Hi,
I've got what I think is a reasonably stable version of dropbear's SSH server working in a non-posix, thread-based embedded system. I'd like to review the changes I made for anyone that may be considering doing this, but also to see if any flags
get raised by the folks that have been using this for a while.

Since I don't really know if there's much interest in this within the group, I'll skip a lot of detail for this pass and just note the main points. Then if it turns out that this is of interest we can dig in more (and I'll probably learn something)...

GOAL:
- A single ssh login at any given time, to connect to an embedded command line interface
  (no shell, no processes, no posix, etc..).

ASSUMPTIONS:
- Running a small kernel that supports threads;
- Using GCC for powerpc.
- I assume very little about any OS support for anything other than libc (in my case I do have an embedded FS, but that's easily bypassed). In other words: no shell process, no fork(), no exec(), no pipes, etc.. This includes no use of fprintf(...) as well. - I do have a TCP/IP stack; using a non-standard select (doesn't support multiple FDs)
  plus recv/send instead of read/write.
- I loosely base this on the "no-inetd" option; and I heavily chopped away at things in
  options.h (hopefully without breaking anything).
- Since there is no shell, this simply hooks to an internal command line processor. - Currently the server is built to run as if the following command line were invoked:
  ./dropbear -s -F -b "yada yada" -r dropbear_rsa_host_key
and since I do have an FS, I created the dropbear_rsa_host_key file using dropbearkey on my host machine, and simply copied it to my embedded system's FS for now. The need
  for the FS could easily be eliminated.

DETAILS:
My build puts the two math directories into a library, and then builds the server using portions of ~25 of the ~65 .c files that are in the main dropbear directory.

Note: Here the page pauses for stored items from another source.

O 5.324 8.53 16.632
O 5.64 0.848 16.811
O 5.855 3.991 16.777
O 0.298 7.688 16.77
O 0.507 4.195 16.868
Hf 7.099 2.283 16.989
Hf 1.78 9.254 17.012
O 0.777 0.705 17.087
Hf 1.915 2.68 17.177
O 8.215 0.478 17.298
Mg 1.642 5.947 17.262
O 8.229 8.303 17.377
O 2.981 4.53 17.454
O 2.786 7.474 17.628
O 8.845 5.874 17.657
O 8.63 2.765 18.2
O 3.222 9.829 18.296
Hf 9.846 0.894 18.422
Hf 4.616 4.177 18.436
Hf 9.839 4.332 18.442
Hf 4.568 7.901 18.371
Hf 4.606 0.723 18.534
O 3.382 2.32 18.496
Hf 9.716 7.661 18.501
O 5.889 2.506 18.94
O 5.359 6.055 18.895
O 0.175 9.476 18.908
O 0.558 2.54 18.965
O 0.529 6.042 19.006
O 5.785 9.537 19.015
O 4.541 0.779 20.611
O 9.791 0.784 20.608
O 4.545 4.279 20.611
O 9.794 4.285 20.61
O 4.546 7.785 20.614
O 9.798 7.777 20.611
O 1.816 0.778 20.804
O 7.065 0.78 20.808
O 1.819 4.279 20.806
O 7.069 4.28 20.805
O 1.824 7.779 20.805
O 7.072 7.778 20.807
Hf 0.702 2.53 21.092
Hf 5.951 2.53 21.095
Hf 0.704 6.03 21.095
Hf 5.955 6.029 21.095
Hf 0.704 9.527 21.091
Hf 5.952 9.528 21.096
Hf 3.287 0.778 22.193
Hf 8.536 0.78 22.193
Hf 3.287 4.277 22.195
Hf 8.539 4.28 22.194
Hf 3.29 7.778 22.196
Hf 8.541 7.778 22.195
O 2.138 2.527 22.621
O 4.578 2.529 22.563
O 7.388 2.531 22.622
O 9.829 2.532 22.561
O 2.14 6.029 22.625
O 4.582 6.027 22.564
O 7.392 6.029 22.624
O 9.832 6.029 22.567
O 2.139 9.527 22.62
O 4.582 9.53 22.569
O 7.39 9.528 22.621
O 9.831 9.531 22.559

A slab (Hf24Mg6O105Si24Sm2), relaxed in r2SCAN:
161
Lattice="10.5 0 0 0 10.5 0 0 0 29" pbc="T T F"
O 10.116 6.56 5.542
O 10.09 9.16 5.473
O 9.346 1.275 5.557
O 9.196 4.045 5.688
O 2.081 8.043 5.782
Si 0.441 7.893 6.054
O 7.469 5.895 6.223
Si 9.2 10.285 6.248
Si 9.087 5.543 6.333
O 7.614 9.796 6.345
O 4.703 9.292 6.372
O 5.853 1.203 6.539
Si 9.341 2.633 6.477
O 4.55 5.86 6.529
Si 3.198 8.731 6.854
Si 6.062 10.117 6.884
O 5.995 3.833 7
Si 6.083 5.442 6.996
O 0.166 2.857 7.38
O 2.293 9.936 7.448
Si 6.465 2.39 7.482
O 8.076 2.392 7.457
Si 3.392 6.002 7.73
O 0.282 7.858 7.695
O 10.027 10.475 7.654
O 1.754 5.787 7.797
O 9.614 5.577 7.91
O 3.493 7.612 8.007
Si 1.002 10.329 8.348
O 6.267 6.156 8.439
Si 0.398 6.431 8.506
O 6.15 9.936 8.5
O 3.85 4.76 8.7
O 1.461 1.271 8.929
Si 0.568 2.601 8.922
O 6.029 2.026 9
O 1.474 3.776 9.507
Si 6.317 0.591 9.666
O 0.949 9.404 9.737
O 9.748 2.394 9.8
Si 2.969 4.186 9.956
Si 6.436 6.34 10.034
O 0.358 6.397 10.069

As a session starts up, I call loadhostkeys() and a hacked version of seedrandom() prior to svr_session(). The session_loop() function just blocks waiting for incoming packets from the network. User authentication is handled with a local function that simply verifies that the incoming login and password match; and the majority of
the code that forks off the shell is just bypassed.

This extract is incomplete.